A new report from gun safety nonprofit Everytown found that one-third of this decade's mass shootings were done by people motivated by white supremacist views or teachings. The group examined media reports and evidence from each mass shooting between 2009 and 2019.
"For decades, the gun lobby has not only enabled access to guns by anti-government and white supremacist extremists through its advocacy against common-sense gun laws, but has also worked to harness their fixation on guns to shore up its own political power; in doing so, the gun lobby has amplified extreme-right politics to new and broader audiences," the report read.
"The gun lobby’s rhetorical, political, and sometimes organizational overlap with the extreme right—from the militia movement of the 1990s to the 'boogaloo bois' of today—has yielded dangerous and, at times, catastrophic results," the report added.
For decades, gun lobbyists, including Gun Owners of America executive director emeritus Larry Pratt and NRA executive vice president Wayne LaPierre, have stoked fear and continue to foment violent ideologies tied to gun ownership, according to the Everytown report.

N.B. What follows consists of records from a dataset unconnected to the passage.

| Compound | Symmetry | Case | Method | Remark | top zone-centre optical mode [cm-1] |
|---|---|---|---|---|---|
| RbK3Na2P2 | P3m1 | constrained to the RbK3Na2As2 lattice | DFT-PBEsol | without LO-TO splitting | 166 |
| InAl3PSb3 | R3m | - | optPBE-vdW | without LO-TO splitting | 404 |
| GaAuBi2 | R3m | - | vdW-DF | without LO-TO splitting | 152 |
| AgCuZnTiSe4 | I-4 | - | DFT-PBEsol | without LO-TO splitting | 313 |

Computed values

Q: What does DFT-r2SCAN give for the (30-1) surface of monoclinic Sc3BiS6 (space group P2_1/m)?
A: The surface energy is 0.47 J/m2.

Q: What does r2SCAN+U give for tetragonal ordered Ba0.5Sr0.5Ni2V2O8 (space group I-4c2)?
A: The volume is 12.1 Å³/atom.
First-principles data

When the (11-20) face of rhombohedral TiNiBi2O6 (R3) (terminated by O over O and O, from the bulk band edges) is calculated with r2SCAN+U, the ionization potential is 5.95 eV.

We ran r2SCAN+rVV10 on the (110) face of tetragonal Cd4MgS5 (I-4) (terminated by a half layer of S over Cd, S and Cd, from the bulk band edges) and found that its ionization potential is 6.99 eV.

When the (100) surface of C8H9CoNO6 (P-1) (ending in H (out of CH) over O, H, H, O, H, HN, O, CoH, C (out of CH) and HO, from the bulk band edges) is calculated with HSE06, the ionization potential is 5.84 eV.

When the (101) face of monoclinic Mo2YCsO8 (P2/c) (terminated by O over O and 2 O, from the bulk band edges) is calculated with r2SCAN, the ionization potential is 7.81 eV.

Other studies have drawn ties between a web of gun lobbyists and violent extremist groups, but the Everytown study dives into how the movements have evolved since the beginning of the administration of former President Barack Obama.
With Obama's elections in 2008, gun lobbyists saw an opportunity to marry traditional white supremacist terror groups with anti-government ideologies, masking the need for guns to preserve "freedom" and "traditional values," the study stated.
Throughout Obama's time in office, LaPierre and others became famous for tying the former president's desire for gun regulation directly to his Blackness, harping on his "otherness" and combining it with conspiratorial fears of government takeovers.
NRA became well known for releasing dozens of ads exemplifying "the rhetorical trifecta of grievance, otherizing opponents, and a veiled call to violence," according to the report.